### Exercise requirements
Here is a listing. Reproduce it exactly.

### Input for this task

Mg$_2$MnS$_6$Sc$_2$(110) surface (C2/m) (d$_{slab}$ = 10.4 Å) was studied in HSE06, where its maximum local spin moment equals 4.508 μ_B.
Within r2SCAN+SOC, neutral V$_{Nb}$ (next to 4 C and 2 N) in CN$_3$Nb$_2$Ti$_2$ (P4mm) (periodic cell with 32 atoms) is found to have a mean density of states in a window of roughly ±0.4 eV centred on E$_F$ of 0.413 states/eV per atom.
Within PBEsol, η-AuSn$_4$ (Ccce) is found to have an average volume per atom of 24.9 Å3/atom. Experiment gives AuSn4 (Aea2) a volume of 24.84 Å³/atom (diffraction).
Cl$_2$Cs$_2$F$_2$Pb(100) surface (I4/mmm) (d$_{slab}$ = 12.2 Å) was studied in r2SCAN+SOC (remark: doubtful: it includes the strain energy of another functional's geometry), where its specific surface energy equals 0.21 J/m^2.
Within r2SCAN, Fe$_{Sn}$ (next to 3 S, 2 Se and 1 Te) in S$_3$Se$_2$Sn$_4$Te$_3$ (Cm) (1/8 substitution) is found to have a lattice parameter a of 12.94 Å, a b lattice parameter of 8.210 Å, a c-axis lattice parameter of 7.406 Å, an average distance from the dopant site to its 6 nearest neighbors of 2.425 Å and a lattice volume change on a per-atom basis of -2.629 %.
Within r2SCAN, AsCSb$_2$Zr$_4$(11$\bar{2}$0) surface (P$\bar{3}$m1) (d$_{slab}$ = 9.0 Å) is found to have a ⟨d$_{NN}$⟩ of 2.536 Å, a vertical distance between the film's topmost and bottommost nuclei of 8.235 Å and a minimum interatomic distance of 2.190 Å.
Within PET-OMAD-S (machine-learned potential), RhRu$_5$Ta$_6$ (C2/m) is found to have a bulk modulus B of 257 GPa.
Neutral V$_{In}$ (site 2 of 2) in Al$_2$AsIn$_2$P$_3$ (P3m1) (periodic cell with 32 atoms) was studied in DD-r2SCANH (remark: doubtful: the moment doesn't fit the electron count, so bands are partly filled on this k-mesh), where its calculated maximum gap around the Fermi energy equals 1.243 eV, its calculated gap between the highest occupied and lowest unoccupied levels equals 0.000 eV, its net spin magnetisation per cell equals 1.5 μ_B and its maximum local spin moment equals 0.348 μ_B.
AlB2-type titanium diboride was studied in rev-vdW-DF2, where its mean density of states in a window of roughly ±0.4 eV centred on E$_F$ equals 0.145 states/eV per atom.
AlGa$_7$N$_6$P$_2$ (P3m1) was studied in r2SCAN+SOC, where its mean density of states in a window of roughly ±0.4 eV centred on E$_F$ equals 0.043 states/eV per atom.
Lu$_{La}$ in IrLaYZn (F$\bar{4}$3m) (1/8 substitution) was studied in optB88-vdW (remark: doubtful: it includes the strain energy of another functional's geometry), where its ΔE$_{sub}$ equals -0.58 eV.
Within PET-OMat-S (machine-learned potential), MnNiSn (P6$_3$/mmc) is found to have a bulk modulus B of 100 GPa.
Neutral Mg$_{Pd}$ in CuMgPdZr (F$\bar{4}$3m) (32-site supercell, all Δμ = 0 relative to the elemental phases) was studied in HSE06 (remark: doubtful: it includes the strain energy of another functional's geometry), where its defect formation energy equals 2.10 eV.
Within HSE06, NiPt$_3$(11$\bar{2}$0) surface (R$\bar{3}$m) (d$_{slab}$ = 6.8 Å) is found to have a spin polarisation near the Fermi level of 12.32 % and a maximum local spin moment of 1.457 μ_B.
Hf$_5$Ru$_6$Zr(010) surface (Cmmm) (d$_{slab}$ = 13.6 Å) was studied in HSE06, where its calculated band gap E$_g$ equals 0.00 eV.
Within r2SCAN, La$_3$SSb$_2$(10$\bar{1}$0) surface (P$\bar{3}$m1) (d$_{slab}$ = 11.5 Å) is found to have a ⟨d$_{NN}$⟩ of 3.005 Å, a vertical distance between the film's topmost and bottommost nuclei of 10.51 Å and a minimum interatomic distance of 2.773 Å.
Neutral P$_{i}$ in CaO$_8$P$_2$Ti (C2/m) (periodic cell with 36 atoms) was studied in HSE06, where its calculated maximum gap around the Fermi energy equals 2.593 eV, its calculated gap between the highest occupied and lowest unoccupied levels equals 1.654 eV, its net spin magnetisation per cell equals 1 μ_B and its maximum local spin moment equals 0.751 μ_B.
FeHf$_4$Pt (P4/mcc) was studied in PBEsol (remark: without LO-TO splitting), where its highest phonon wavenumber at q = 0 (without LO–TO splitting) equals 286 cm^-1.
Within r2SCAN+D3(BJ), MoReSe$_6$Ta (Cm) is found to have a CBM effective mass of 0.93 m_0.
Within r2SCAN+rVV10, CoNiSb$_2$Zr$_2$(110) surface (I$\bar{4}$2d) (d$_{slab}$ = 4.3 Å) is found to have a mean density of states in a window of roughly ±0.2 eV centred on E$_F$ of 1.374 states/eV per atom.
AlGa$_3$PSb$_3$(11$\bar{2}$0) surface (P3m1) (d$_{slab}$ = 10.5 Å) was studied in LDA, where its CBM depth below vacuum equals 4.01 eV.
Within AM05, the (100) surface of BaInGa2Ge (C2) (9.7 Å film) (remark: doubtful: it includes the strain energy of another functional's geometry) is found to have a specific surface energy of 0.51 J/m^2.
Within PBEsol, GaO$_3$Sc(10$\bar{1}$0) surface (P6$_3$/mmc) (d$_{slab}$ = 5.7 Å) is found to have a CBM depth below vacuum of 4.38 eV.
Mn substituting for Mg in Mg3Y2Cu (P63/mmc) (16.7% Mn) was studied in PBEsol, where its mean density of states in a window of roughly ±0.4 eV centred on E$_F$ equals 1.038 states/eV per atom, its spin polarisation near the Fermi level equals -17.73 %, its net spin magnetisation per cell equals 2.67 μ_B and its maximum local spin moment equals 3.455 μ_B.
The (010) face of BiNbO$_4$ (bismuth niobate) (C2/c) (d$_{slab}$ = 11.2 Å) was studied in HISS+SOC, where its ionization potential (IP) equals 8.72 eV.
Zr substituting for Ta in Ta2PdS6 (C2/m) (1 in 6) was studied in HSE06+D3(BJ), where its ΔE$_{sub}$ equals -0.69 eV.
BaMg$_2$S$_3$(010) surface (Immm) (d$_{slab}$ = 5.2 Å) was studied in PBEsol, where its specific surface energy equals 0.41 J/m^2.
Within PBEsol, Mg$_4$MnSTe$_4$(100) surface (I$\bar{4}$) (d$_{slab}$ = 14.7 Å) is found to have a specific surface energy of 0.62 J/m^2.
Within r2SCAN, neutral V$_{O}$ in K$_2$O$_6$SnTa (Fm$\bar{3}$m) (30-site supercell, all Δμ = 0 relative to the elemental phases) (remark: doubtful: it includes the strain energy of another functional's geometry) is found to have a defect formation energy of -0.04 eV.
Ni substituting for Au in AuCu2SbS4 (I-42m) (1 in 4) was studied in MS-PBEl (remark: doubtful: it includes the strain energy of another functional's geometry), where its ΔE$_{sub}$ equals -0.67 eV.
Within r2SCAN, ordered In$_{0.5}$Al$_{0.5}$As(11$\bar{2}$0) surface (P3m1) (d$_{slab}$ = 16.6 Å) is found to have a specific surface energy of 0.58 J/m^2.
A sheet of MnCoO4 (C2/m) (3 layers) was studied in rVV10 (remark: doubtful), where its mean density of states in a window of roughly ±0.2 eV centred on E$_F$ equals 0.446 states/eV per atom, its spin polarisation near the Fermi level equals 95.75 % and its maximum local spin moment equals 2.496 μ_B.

### Answer to this exercise
Mg$_2$MnS$_6$Sc$_2$(110) surface (C2/m) (d$_{slab}$ = 10.4 Å) was studied in HSE06, where its maximum local spin moment equals 4.508 μ_B.
Within r2SCAN+SOC, neutral V$_{Nb}$ (next to 4 C and 2 N) in CN$_3$Nb$_2$Ti$_2$ (P4mm) (periodic cell with 32 atoms) is found to have a mean density of states in a window of roughly ±0.4 eV centred on E$_F$ of 0.413 states/eV per atom.
Within PBEsol, η-AuSn$_4$ (Ccce) is found to have an average volume per atom of 24.9 Å3/atom. Experiment gives AuSn4 (Aea2) a volume of 24.84 Å³/atom (diffraction).
Cl$_2$Cs$_2$F$_2$Pb(100) surface (I4/mmm) (d$_{slab}$ = 12.2 Å) was studied in r2SCAN+SOC (remark: doubtful: it includes the strain energy of another functional's geometry), where its specific surface energy equals 0.21 J/m^2.
Within r2SCAN, Fe$_{Sn}$ (next to 3 S, 2 Se and 1 Te) in S$_3$Se$_2$Sn$_4$Te$_3$ (Cm) (1/8 substitution) is found to have a lattice parameter a of 12.94 Å, a b lattice parameter of 8.210 Å, a c-axis lattice parameter of 7.406 Å, an average distance from the dopant site to its 6 nearest neighbors of 2.425 Å and a lattice volume change on a per-atom basis of -2.629 %.
Within r2SCAN, AsCSb$_2$Zr$_4$(11$\bar{2}$0) surface (P$\bar{3}$m1) (d$_{slab}$ = 9.0 Å) is found to have a ⟨d$_{NN}$⟩ of 2.536 Å, a vertical distance between the film's topmost and bottommost nuclei of 8.235 Å and a minimum interatomic distance of 2.190 Å.
Within PET-OMAD-S (machine-learned potential), RhRu$_5$Ta$_6$ (C2/m) is found to have a bulk modulus B of 257 GPa.
Neutral V$_{In}$ (site 2 of 2) in Al$_2$AsIn$_2$P$_3$ (P3m1) (periodic cell with 32 atoms) was studied in DD-r2SCANH (remark: doubtful: the moment doesn't fit the electron count, so bands are partly filled on this k-mesh), where its calculated maximum gap around the Fermi energy equals 1.243 eV, its calculated gap between the highest occupied and lowest unoccupied levels equals 0.000 eV, its net spin magnetisation per cell equals 1.5 μ_B and its maximum local spin moment equals 0.348 μ_B.
AlB2-type titanium diboride was studied in rev-vdW-DF2, where its mean density of states in a window of roughly ±0.4 eV centred on E$_F$ equals 0.145 states/eV per atom.
AlGa$_7$N$_6$P$_2$ (P3m1) was studied in r2SCAN+SOC, where its mean density of states in a window of roughly ±0.4 eV centred on E$_F$ equals 0.043 states/eV per atom.
Lu$_{La}$ in IrLaYZn (F$\bar{4}$3m) (1/8 substitution) was studied in optB88-vdW (remark: doubtful: it includes the strain energy of another functional's geometry), where its ΔE$_{sub}$ equals -0.58 eV.
Within PET-OMat-S (machine-learned potential), MnNiSn (P6$_3$/mmc) is found to have a bulk modulus B of 100 GPa.
Neutral Mg$_{Pd}$ in CuMgPdZr (F$\bar{4}$3m) (32-site supercell, all Δμ = 0 relative to the elemental phases) was studied in HSE06 (remark: doubtful: it includes the strain energy of another functional's geometry), where its defect formation energy equals 2.10 eV.
Within HSE06, NiPt$_3$(11$\bar{2}$0) surface (R$\bar{3}$m) (d$_{slab}$ = 6.8 Å) is found to have a spin polarisation near the Fermi level of 12.32 % and a maximum local spin moment of 1.457 μ_B.
Hf$_5$Ru$_6$Zr(010) surface (Cmmm) (d$_{slab}$ = 13.6 Å) was studied in HSE06, where its calculated band gap E$_g$ equals 0.00 eV.
Within r2SCAN, La$_3$SSb$_2$(10$\bar{1}$0) surface (P$\bar{3}$m1) (d$_{slab}$ = 11.5 Å) is found to have a ⟨d$_{NN}$⟩ of 3.005 Å, a vertical distance between the film's topmost and bottommost nuclei of 10.51 Å and a minimum interatomic distance of 2.773 Å.
Neutral P$_{i}$ in CaO$_8$P$_2$Ti (C2/m) (periodic cell with 36 atoms) was studied in HSE06, where its calculated maximum gap around the Fermi energy equals 2.593 eV, its calculated gap between the highest occupied and lowest unoccupied levels equals 1.654 eV, its net spin magnetisation per cell equals 1 μ_B and its maximum local spin moment equals 0.751 μ_B.
FeHf$_4$Pt (P4/mcc) was studied in PBEsol (remark: without LO-TO splitting), where its highest phonon wavenumber at q = 0 (without LO–TO splitting) equals 286 cm^-1.
Within r2SCAN+D3(BJ), MoReSe$_6$Ta (Cm) is found to have a CBM effective mass of 0.93 m_0.
Within r2SCAN+rVV10, CoNiSb$_2$Zr$_2$(110) surface (I$\bar{4}$2d) (d$_{slab}$ = 4.3 Å) is found to have a mean density of states in a window of roughly ±0.2 eV centred on E$_F$ of 1.374 states/eV per atom.
AlGa$_3$PSb$_3$(11$\bar{2}$0) surface (P3m1) (d$_{slab}$ = 10.5 Å) was studied in LDA, where its CBM depth below vacuum equals 4.01 eV.
Within AM05, the (100) surface of BaInGa2Ge (C2) (9.7 Å film) (remark: doubtful: it includes the strain energy of another functional's geometry) is found to have a specific surface energy of 0.51 J/m^2.
Within PBEsol, GaO$_3$Sc(10$\bar{1}$0) surface (P6$_3$/mmc) (d$_{slab}$ = 5.7 Å) is found to have a CBM depth below vacuum of 4.38 eV.
Mn substituting for Mg in Mg3Y2Cu (P63/mmc) (16.7% Mn) was studied in PBEsol, where its mean density of states in a window of roughly ±0.4 eV centred on E$_F$ equals 1.038 states/eV per atom, its spin polarisation near the Fermi level equals -17.73 %, its net spin magnetisation per cell equals 2.67 μ_B and its maximum local spin moment equals 3.455 μ_B.
The (010) face of BiNbO$_4$ (bismuth niobate) (C2/c) (d$_{slab}$ = 11.2 Å) was studied in HISS+SOC, where its ionization potential (IP) equals 8.72 eV.
Zr substituting for Ta in Ta2PdS6 (C2/m) (1 in 6) was studied in HSE06+D3(BJ), where its ΔE$_{sub}$ equals -0.69 eV.
BaMg$_2$S$_3$(010) surface (Immm) (d$_{slab}$ = 5.2 Å) was studied in PBEsol, where its specific surface energy equals 0.41 J/m^2.
Within PBEsol, Mg$_4$MnSTe$_4$(100) surface (I$\bar{4}$) (d$_{slab}$ = 14.7 Å) is found to have a specific surface energy of 0.62 J/m^2.
Within r2SCAN, neutral V$_{O}$ in K$_2$O$_6$SnTa (Fm$\bar{3}$m) (30-site supercell, all Δμ = 0 relative to the elemental phases) (remark: doubtful: it includes the strain energy of another functional's geometry) is found to have a defect formation energy of -0.04 eV.
Ni substituting for Au in AuCu2SbS4 (I-42m) (1 in 4) was studied in MS-PBEl (remark: doubtful: it includes the strain energy of another functional's geometry), where its ΔE$_{sub}$ equals -0.67 eV.
Within r2SCAN, ordered In$_{0.5}$Al$_{0.5}$As(11$\bar{2}$0) surface (P3m1) (d$_{slab}$ = 16.6 Å) is found to have a specific surface energy of 0.58 J/m^2.
A sheet of MnCoO4 (C2/m) (3 layers) was studied in rVV10 (remark: doubtful), where its mean density of states in a window of roughly ±0.2 eV centred on E$_F$ equals 0.446 states/eV per atom, its spin polarisation near the Fermi level equals 95.75 % and its maximum local spin moment equals 2.496 μ_B.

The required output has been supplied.